Splendour in the Grass

by

By Kathleen Calderwood

Photos by Craig Tanzer

Splendour before anyone was really awake yet...

Splendour before anyone was really awake yet...

12 months ago a naïve 17-year-old embarked on her first fully-fledged festival adventure. Arriving unaware and ill-prepared for the weekend ahead, she departed early Monday morning for the real world with the satisfaction of knowing she’d just experienced one of the best weekends of her life. This time round with high anticipations she packed the woolies – scarfs, socks, gloves – the whole lot, to ensure her Splendour experience was not marred by the cold (although she did unfortunately go sans gumboots. Not ideal).

To start off her 2009 Splendour Saturday she indulged in an obligatory Byron Bay Organic donut. Seriously, these are a Byron institution, if you haven’t tried one yet, you NEED to get into it. It will make you a better person! She caught the last song of Art Vs. Science before rocking out at Yves Klein Blue. Last year, in her aforementioned naivety, she neglected to check bus times and consequently missed the Brissy boys Sunday arvo set, much to her dismay. This year, however, she was sure to be there early and was duly rewarded. Starting off with some classic YKB, AKA Silence is Distance, the boys launched into an epic set with the perfect balance of earlier songs for their die-hard fans, most notably their slightly rastafarian rework of Blasphemy, and tunes off their recent debut album Ragged and Ecstatic, including a rocking rendition of Digital Love and popular releases Make Up Your Mind and Polka. The rousing Summer Sheets, the boys’ tribute to  ‘fantastic sex’ as frontman Michael Tomlinson put it, saw guests from The John Steel Singers on the brass. Despite the lack of her personal faves Queeny and Gin Sling, they did indulge in a cover of a Boz song, apparently the band’s latest obsession. Finishing on a high with Getting Wise, the crowd was screaming so much that Tomlinson couldn’t help but join them, albeit in a slightly uncoordinated manner. So what, awkward’s the new cool, and these boys are very, very cool.

§ About this exercise
From the Splendour in the Grass review, list every song named as performed during the Yves Klein Blue set.

§ Data extract

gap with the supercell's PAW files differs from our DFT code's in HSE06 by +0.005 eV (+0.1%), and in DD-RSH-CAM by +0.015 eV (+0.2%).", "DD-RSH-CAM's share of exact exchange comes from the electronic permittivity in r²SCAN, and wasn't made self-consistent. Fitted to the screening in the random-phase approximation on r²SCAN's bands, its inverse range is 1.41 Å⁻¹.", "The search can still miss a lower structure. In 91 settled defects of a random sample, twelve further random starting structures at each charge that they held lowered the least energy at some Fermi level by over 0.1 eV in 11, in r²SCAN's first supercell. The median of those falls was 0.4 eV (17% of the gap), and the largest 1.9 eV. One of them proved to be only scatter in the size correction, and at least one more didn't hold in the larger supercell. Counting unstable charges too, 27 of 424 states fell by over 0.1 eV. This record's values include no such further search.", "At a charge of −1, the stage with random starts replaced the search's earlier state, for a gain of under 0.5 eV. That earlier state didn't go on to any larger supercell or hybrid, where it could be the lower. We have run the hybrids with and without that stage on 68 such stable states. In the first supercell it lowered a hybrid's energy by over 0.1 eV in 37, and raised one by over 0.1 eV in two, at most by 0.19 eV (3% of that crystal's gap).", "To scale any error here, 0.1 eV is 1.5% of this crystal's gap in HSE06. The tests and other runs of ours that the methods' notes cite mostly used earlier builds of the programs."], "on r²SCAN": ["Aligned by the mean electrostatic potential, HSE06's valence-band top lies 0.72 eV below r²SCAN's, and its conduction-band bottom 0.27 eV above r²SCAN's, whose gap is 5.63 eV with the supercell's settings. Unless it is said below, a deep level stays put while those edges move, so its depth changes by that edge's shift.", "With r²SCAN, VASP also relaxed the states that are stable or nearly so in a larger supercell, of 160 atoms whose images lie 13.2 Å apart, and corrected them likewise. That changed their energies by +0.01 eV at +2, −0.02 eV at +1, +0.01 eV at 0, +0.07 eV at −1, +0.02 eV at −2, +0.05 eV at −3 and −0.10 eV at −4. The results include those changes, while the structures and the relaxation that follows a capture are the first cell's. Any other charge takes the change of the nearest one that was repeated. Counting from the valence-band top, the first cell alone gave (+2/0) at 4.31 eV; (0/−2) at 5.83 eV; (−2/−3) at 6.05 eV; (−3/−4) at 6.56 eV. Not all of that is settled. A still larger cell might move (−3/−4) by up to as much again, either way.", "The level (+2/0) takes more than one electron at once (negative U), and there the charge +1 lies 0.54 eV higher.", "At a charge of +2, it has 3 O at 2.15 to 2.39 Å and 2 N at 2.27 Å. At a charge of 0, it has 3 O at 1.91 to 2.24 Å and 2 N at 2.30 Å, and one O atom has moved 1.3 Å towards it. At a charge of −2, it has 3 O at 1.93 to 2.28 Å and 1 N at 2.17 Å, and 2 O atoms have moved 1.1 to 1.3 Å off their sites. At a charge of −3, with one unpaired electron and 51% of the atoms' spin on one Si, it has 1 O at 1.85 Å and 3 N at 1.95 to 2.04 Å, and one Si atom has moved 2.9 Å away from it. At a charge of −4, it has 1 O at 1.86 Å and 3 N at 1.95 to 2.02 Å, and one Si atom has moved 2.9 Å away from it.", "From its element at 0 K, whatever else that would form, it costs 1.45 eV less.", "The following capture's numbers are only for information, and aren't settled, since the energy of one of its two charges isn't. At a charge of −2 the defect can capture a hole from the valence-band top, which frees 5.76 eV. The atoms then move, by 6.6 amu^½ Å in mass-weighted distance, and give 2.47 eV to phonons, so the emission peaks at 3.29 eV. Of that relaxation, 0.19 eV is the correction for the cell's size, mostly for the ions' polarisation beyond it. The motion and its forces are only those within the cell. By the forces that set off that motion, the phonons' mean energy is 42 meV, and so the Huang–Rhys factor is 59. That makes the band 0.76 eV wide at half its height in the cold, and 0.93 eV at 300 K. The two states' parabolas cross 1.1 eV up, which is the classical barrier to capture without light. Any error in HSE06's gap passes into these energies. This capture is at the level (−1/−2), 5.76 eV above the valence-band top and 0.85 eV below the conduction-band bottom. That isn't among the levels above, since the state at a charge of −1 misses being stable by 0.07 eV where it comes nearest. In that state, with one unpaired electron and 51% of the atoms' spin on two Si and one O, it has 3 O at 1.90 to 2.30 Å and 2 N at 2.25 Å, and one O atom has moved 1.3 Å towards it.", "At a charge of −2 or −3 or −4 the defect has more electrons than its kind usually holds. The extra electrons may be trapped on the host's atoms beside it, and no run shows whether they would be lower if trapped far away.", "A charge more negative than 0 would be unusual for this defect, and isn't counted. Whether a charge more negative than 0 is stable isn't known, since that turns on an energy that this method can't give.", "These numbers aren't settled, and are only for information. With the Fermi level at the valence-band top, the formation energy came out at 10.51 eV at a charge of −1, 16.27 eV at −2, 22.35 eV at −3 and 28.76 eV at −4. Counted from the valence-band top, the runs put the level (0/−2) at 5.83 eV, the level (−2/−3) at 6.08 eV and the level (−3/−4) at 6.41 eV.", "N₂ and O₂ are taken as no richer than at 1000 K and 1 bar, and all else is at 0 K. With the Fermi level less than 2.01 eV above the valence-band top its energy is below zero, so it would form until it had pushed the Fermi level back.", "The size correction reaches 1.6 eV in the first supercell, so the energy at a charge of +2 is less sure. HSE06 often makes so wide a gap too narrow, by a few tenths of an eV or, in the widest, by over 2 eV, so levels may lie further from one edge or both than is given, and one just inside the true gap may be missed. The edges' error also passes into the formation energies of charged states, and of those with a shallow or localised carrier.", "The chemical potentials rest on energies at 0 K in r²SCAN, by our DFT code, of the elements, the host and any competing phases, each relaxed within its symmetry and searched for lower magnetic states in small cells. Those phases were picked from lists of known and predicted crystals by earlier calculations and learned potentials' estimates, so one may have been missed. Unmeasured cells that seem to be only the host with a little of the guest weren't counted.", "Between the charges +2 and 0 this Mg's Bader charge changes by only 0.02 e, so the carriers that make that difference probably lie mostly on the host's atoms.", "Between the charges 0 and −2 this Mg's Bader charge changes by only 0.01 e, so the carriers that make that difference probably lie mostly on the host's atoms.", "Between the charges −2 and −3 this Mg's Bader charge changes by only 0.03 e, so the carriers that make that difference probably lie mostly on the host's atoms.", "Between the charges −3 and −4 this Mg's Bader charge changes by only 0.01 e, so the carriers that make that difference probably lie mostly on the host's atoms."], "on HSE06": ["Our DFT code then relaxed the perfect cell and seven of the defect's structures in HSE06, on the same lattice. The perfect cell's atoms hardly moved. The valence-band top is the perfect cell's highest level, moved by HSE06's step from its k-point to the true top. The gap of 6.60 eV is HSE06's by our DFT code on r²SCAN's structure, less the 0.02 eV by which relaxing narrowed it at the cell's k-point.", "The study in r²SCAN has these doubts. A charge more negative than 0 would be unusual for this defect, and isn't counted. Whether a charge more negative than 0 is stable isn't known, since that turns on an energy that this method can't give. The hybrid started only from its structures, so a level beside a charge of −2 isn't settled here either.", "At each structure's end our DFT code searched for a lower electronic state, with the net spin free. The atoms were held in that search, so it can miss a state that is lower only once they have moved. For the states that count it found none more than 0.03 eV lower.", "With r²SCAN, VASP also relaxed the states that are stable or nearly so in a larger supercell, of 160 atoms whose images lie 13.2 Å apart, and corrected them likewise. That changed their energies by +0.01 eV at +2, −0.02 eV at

§ Response box
Silence is Distance, Blasphemy, Digital Love, Make Up Your Mind, Polka, Summer Sheets, Getting Wise